Non-expandable mandrel 28 supports a plurality of slip members, one of which is indicated at 48. Slip members 48 include surface features 52 and may be radially outwardly extended to affix non-expandable mandrel 28 at a desired position relative to wellbore 21. Non-expandable mandrel 28 is also shown to include a slip seat 53 (FIG. 2) that partially covers body 34. Slip seat 53 includes a plurality of windows, one of which is indicated at 55, which provide an opening through which each slip member 48 may extend.
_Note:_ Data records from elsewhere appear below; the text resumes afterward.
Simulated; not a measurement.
{"formula": "Mg2AgGe2", "space_group": "P4/mbm", "property": "orbital make-up of the electronic states", "method": {"name": "r²SCAN, with Löwdin's projections of the states", "program": "our DFT code", "known_error": "In our tests on 61 crystals, our DFT code and VASP agreed within 0.05 eV on a centre and 1 point on a share nine times in ten, but another choice of orbitals often changes a share by 10 to 60% of itself, and typically moves a centre by 0.1 eV, or by 0.3 for an early metal's d and 0.7 for a metal's p."}, "notes": ["Our DFT code projects the states on free atoms' orbitals, made orthogonal by Löwdin's method, and our own script averages over energy, so counts and shares are approximate.", "A shell's centre is the mean energy of the middle 80% of its filled states, over all its element's atoms, and its marks are the means around their 10% and 90% points. Its count includes its share of the bonds, so a formally empty shell has one too.", "Energies are from the Fermi level, and states are counted down to −12 eV, or −17 for Ge 4s and Ge 4p. A shell may have gaps between its marks, so its centre is a mean and needn't be a level. Weight in a distant band can pull a mark far out, and the centre too.", "Densities of states are of both spins, and are converged to about 5%, except beside narrow peaks and in dips. Those at the Fermi level are averaged over about 0.1 eV, so beside a steep edge they take in its tail."], "caution": "Some of these results are doubtful; see the notes after them.", "values": {"filled_shells": {"Ag 4d": {"electrons_per_atom": 9.8, "centre_eV": -5.35, "lower_mark_eV": -6.0, "upper_mark_eV": -4.3}, "Ge 4s": {"electrons_per_atom": 1.7, "centre_eV": -8.77, "lower_mark_eV": -11.2, "upper_mark_eV": -2.9}, "Ge 4p": {"electrons_per_atom": 3.7, "centre_eV": -3.28, "lower_mark_eV": -6.8, "upper_mark_eV": -0.8}}, "states_at_the_fermi_level_per_eV_per_atom": 0.29, "mean_states_per_eV_per_atom_in_ranges_from_the_fermi_level": {"−1.5 to 0 eV": 0.3, "−0.3 to 0 eV": 0.29, "0 to 0.3 eV": 0.28, "0 to 1.5 eV": 0.29}, "shares_at_the_fermi_level_percent": {"Ge 4p": 49, "Ag 4d": 5, "Ge 4s": 5, "the rest": 40}, "states_at_the_fermi_level_per_eV_per_atom_of_its_element": {"Ag 4d": 0.074, "Ge 4s": 0.037, "Ge 4p": 0.35}}, "structure": {"cell": {"a": 6.913, "c": 4.001}, "sites": [["Mg", "4g", 0.175, 0.675, 0], ["Ag", "2b", 0, 0, 0.5], ["Ge", "4h", 0.3726, 0.8726, 0.5]], "relaxed_in": "r²SCAN", "starting_structure": "a calculated one from the Alexandria database"}, "ground_state": {"method": "r²SCAN", "program": "our DFT code", "energy_above_hull_meV_per_atom": 130, "magnetic_order": "none"}, "notes_on_the_results": {"notes": ["Within 1.5 eV of the Fermi level the density of states, per eV and atom and averaged over about 0.1 eV, is highest (0.36) at +1.25 eV. Within 1.5 eV of the Fermi level it is lowest (0.26) at +0.45 eV.", "The rest of the states lies in shells that aren't named, such as most elements' outer s, or in no orbital, as between the atoms. At the Fermi level it is so large that the named shells are a poor description. Most metals' empty p shells aren't projected on, so their neighbours' counts and shares take in part of that weight."]}, "run_times": {"this_property": ["Our DFT code, r²SCAN single point with density of states (10 atoms, 225 k-points, 1,600-point k-mesh for the density of states): 13 s on 16 vCPUs (AMD EPYC)."]}}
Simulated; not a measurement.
{"formula": "Tb", "space_group": "P6_3/mmc", "property": "the elastic constants, and the bulk, shear and Young's moduli", "method": {"name": "small strains, starting from the crystal as relaxed in PBEsol", "program": "our DFT code", "run_in": "PBEsol", "as_run": ["Our DFT code strained the relaxed crystal, in PBEsol."], "in_general": "The cell is strained slightly along each independent direction, its atoms are relaxed, and the elastic constants are read from the stresses, in the ground state's own method and magnetic order. The moduli are Hill's means for a dense polycrystal at 0 K. They say how a perfect crystal gives at first, and nothing of when it yields or breaks. Our DFT code, VASP or ABINIT gives the forces and stresses, and our own scripts fit the constants to them. Outside our DFT code they also relax the atoms, and they correct VASP's stress for its cutoff.", "caveats": ["Our PAW files hold the 4f electrons of Tb in the core, as those of a trivalent ion, so its 4f moments and levels are left out unless a method treats that shell by name."]}, "notes": ["Our DFT code strained the relaxed crystal, in PBEsol."], "values": {"bulk_modulus_in_GPa": 42, "shear_modulus_in_GPa": 25, "Young's_modulus_in_GPa": 62}, "structure": {"cell": {"a": 3.551, "c": 5.58}, "sites": [["Tb", "2c", "1/3", "2/3", 0.25]], "relaxed_in": "PBEsol", "starting_structure": "a measured one from the Crystallography Open Database"}, "notes_on_the_results": {"notes": ["Elastic constants in GPa (atoms relaxed under strains of about 2%, x along a and y in the plane of a and b): C₁₁ = 73.9, C₁₂ = 22.0, C₁₃ = 25.0, C₃₃ = 85.5, C₄₄ = 21.9.", "A polycrystal, by Hill's mean: bulk modulus 41.8 GPa, shear modulus 24.6 GPa, Young's modulus 61.6 GPa, Poisson's ratio 0.25."]}, "run_times": {"this_calculation": ["Our DFT code, PBEsol relaxation in a fixed cell for the elastic constants, 2 runs (2 atoms, 7,935 k-points, 1 step): 7 to 9 s each on 4 vCPUs (Intel Xeon).", "Our DFT code, PBEsol relaxation in a fixed cell for the elastic constants, 2 runs (2 atoms, 7,935 k-points, 3 steps): 10 to 12 s each on 16 vCPUs (AMD EPYC).", "Together these used 6.9 vCPU-minutes."]}}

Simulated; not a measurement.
{"formula": "Ba4Cu3Ge20", "space_group": "Pm-3n", "property": "relaxed structure and ground state", "method": {"name": "optB88-vdW", "program": "VASP 6.6.1", "in_general": "The crystal is relaxed with density functional theory in VASP, a plane-wave PAW code, using optB88-vdW, a nonlocal van der Waals functional, with spin. DFT starts from a learned potential's guess (PET-MAD or PET-OMat) where that lies near the starting structure, and from the starting structure too where the guess goes far. A few collinear magnetic orders are tried wherever a moment survives, and the relaxation keeps the starting symmetry unless such an order lowers it. All this is at 0 K, for perfectly ordered crystals, without zero-point energy, spin–orbit coupling or a Hubbard U. VASP gives the energies, forces and stresses, and our own optimiser moves the atoms and the cell, with the stress corrected for the finite cutoff."}, "structure": {"cell": {"a": 10.781}, "sites": [["Ba", "2a", 0, 0, 0], ["Ba", "6c", 0.25, 0, 0.5], ["Cu", "6d", 0.25, 0.5, 0], ["Ge", "16i", 0.183, 0.183, 0.183], ["Ge", "24k", 0, 0.1193, 0.3174]], "relaxed_in": "optB88-vdW", "starting_structure": "a measured one from the Crystallography Open Database", "before_relaxation": {"space_group": "Pm-3n", "cell": {"a": 10.676}, "sites": [["Ba", "2a", 0, 0, 0], ["Ba", "6c", 0.25, 0, 0.5], ["Cu", "6d", 0.25, 0.5, 0], ["Ge", "16i", 0.1832, 0.1832, 0.1832], ["Ge", "24k", 0, 0.1194, 0.3148]]}}, "values": {"volume_Å3_per_atom": 23.2, "density_g_per_cm3": 5.81, "formation_energy_eV_per_atom": -0.318, "band_gap_eV": 0.0, "magnetic_order": "none"}, "measured": ["Measured at an unlisted temperature: a = 10.676 Å (Johnsen et al., Chemistry of Materials 18, 4633, 2006; COD 4002394). The relaxed volume is 3.0% larger. In the measured cell, the relaxed fractional coordinates put every atom within 0.03 Å of its measured place."], "notes_on_the_results": {"notes": ["Relaxed Ba₄Cu₃Ge₂₀: space group Pm-3n, 54 atoms in the primitive cell, 23.20 Å³ per atom, 5.81 g/cm³", "Neighbours: Ba1 has 20 Ge (8 at 3.42 and 12 at 3.66 Å). Ba2 has 20 Ge (8 at 3.58, 8 at 4.01 and 4 at 4.17 Å) and 4 Cu at 3.81 Å. Cu has 4 Ge at 2.42 Å and 4 Ba at 3.81 Å. Ge1 has 4 Ge (1 at 2.50 and 3 at 2.54 Å), 4 Ba (1 at 3.42 and 3 at 4.01 Å) and 3 Cu at 4.01 Å [6 more Ge at 3.95 to 4.03 Å]. Ge2 has 1 Cu at 2.42 Å, 3 Ge (2 at 2.54 and 1 at 2.57 Å) and 4 Ba (2 at 3.58, 1 at 3.66 and 1 at 4.17 Å) [7 more Ge at 3.94 to 4.08 Å].", "Formation energy: −0.318 eV per atom, from bcc Ba (space group Im-3m), fcc Cu (space group Fm-3m) and Ge (space group Fd-3m).", "Magnetism: no moments survive from a start with parallel spins.", "Band gap (optB88-vdW): none, so it is a metal. The density of states at the Fermi level, averaged over about 0.1 eV, is 0.31 per eV per atom."]}, "run_times": {"this_calculation": ["The learned potential PET-MAD, first guess at the structure, which DFT may not use (54 atoms): 14 s on 4 vCPUs (AMD EPYC).", "VASP, optB88-vdW single point, 2 runs (54 atoms): 5.2 min (4 k-points, spin-polarised, light settings) and 26 min (54 k-points) on 32 vCPUs.", "The learned potential PET-OMat, finite-difference Hessian to precondition DFT's relaxation, 2 runs (54 atoms): 13 to 16 s each on 4 vCPUs.", "VASP, optB88-vdW relaxation, 2 runs (54 atoms): 1.8 h (54 k-points, 9 steps) and 2.4 h (3×3×3 k-mesh, 5 steps) on 32 vCPUs (Intel Xeon).", "VASP, optB88-vdW single point with band energies (54 atoms, 54 k-points, bands at 26 k-points): 70 min on 32 vCPUs (AMD EPYC).", "Together these used 189 vCPU-hours."]}}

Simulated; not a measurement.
{"formula": "Ba4Au3Ge20", "space_group": "Pm-3n", "property": "sound speeds, the Debye temperature, and rough estimates of the thermal conductivity", "method": {"name": "Christoffel's equation for sound, starting from the crystal as relaxed in revPBE", "program": "dft", "run_in": "revPBE", "by_quantity": ["Debye temperature, longitudinal speed of sound, transverse speed of sound: revPBE, from the elastic constants"], "in_general": "The elastic constants, from strained cells in the ground state's own method, give the speeds and the Debye temperature. Cahill's model gives the conductivity of a glass, and Slack's formula a rough one for the crystal, with no scattering calculated and the anharmonicity guessed from Poisson's ratio. In our test on 51 measured crystals, with r²SCAN's elastic constants, Slack's was typically off by a factor of 2.6, either way. The ground state's own program gives the stresses. Our own scripts fit the elastic constants to them, and apply the published formulas."}, "caution": "Some of these results are doubtful; see the notes after them.", "structure": {"cell": {"a": 11.053}, "sites": [["Ba", "2a", 0, 0, 0], ["Ba", "6c", 0.25, 0, 0.5], ["Au", "6d", 0.25, 0.5, 0], ["Ge", "16i", 0.183, 0.183, 0.183], ["Ge", "24k", 0, 0.1167, 0.3089]], "relaxed_in": "revPBE", "starting_structure": "a calculated one from the Materials Project"}, "values": {"longitudinal_sound_speed_of_a_polycrystal_in_km/s": 3.55, "shear_sound_speed_of_a_polycrystal_in_km/s": 1.82, "Debye_mean_of_the_sound_speeds_in_km/s": 2.03, "highest_sound_speed_in_any_direction_in_km/s": 3.64, "lowest_sound_speed_in_any_direction_in_km/s": 1.63, "acoustic_impedance_of_a_polycrystal_in_MRayl": 22.6, "Debye_temperature_from_the_elastic_constants_in_K": 207, "least_lattice_thermal_conductivity_at_300_K_by_Cahill's_model_in_W/(m_K)": 0.45, "lattice_thermal_conductivity_at_300_K_by_Slack's_formula_in_W/(m_K)": null}, "notes_on_the_results": {"notes": ["Sound, from the elastic constants by the DFT code's revPBE: in a polycrystal 3.55 km/s lengthwise and 1.82 in shear, from a bulk modulus of 52.1 GPa, a shear modulus of 21.1 GPa and a density of 6.38 g/cm³. Its acoustic impedance is 22.6 MRayl.", "The three waves' speeds in km/s are 3.42, 1.96 and 1.96 along a. Over all directions they range from 1.63 to 3.64.", "Debye temperature: 207 K, from a mean speed of 2.03 km/s, which is over the single crystal's directions and weights the slowest waves most.", "Cahill's model gives 0.45 W/(m K) at 300 K for the conductivity that its lattice would have as a glass, which is roughly the least that it could have.", "In revPBE it is a metal, whose electrons carry and scatter heat, so Slack's estimate is left out.", "A strain moves atoms by up to 0.12 Å, so a constant may depend on the strain's size."]}, "run_times": {"this_calculation": ["revPBE relaxation in a fixed cell for the elastic constants, 7 runs (54 atoms, 6×6×6 k-mesh): from 1.8 min (2 steps) to 57 min (9 steps) on 16 vCPUs, summing to 2.6 h.", "revPBE single point for the elastic constants (54 atoms, 6×6×6 k-mesh): 1.7 min on 16 vCPUs (Intel Xeon).", "Together these used 42 vCPU-hours."]}}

A cover ring 57 (FIG. 2) may be provided to partially cover another portion of body 34 adjacent downhole end 37. Cover ring 57 includes window portions 59 that are positioned to accommodate radial outward movement of slip members 48. Once deployed, surface features 52 on slip members 48 bite into wall portions (not separately labeled) of wellbore 21 to affix non-expandable mandrel 28.

Non-expandable mandrel 28 also includes a lock assembly 64 defined by a lock ring 65 (FIG. 3) having a plurality of ridges 67 (FIG. 6) arranged near uphole end 36, a locking member 68 downhole from lock ring 65, a first load ring 70 arranged near uphole end 36 and a second load ring 72 arranged at downhole end 37. A plurality of load bars, one of which is indicated at 78 extends between first load ring 70 and second load ring 72. Load bar 78 includes a plurality of ridges, one of which is indicated at 79, that may be selectively aligned with ridges 67 on lock ring 65. A load bar link 80 is arranged at first load ring 70 and mechanically links each of the plurality of load bars 78. As will be detailed below, load bars 78 transfer an axial load from decoupling sleeve 39 to seal assembly 27. Body 34 of non-expandable mandrel 28 includes a second plurality of shear members 85 that are designed to shear upon being exposed to a second force, which is less than the first force. Shear members 85 prevent axial loading of the plurality of load bars 78 prior to setting slip members 48.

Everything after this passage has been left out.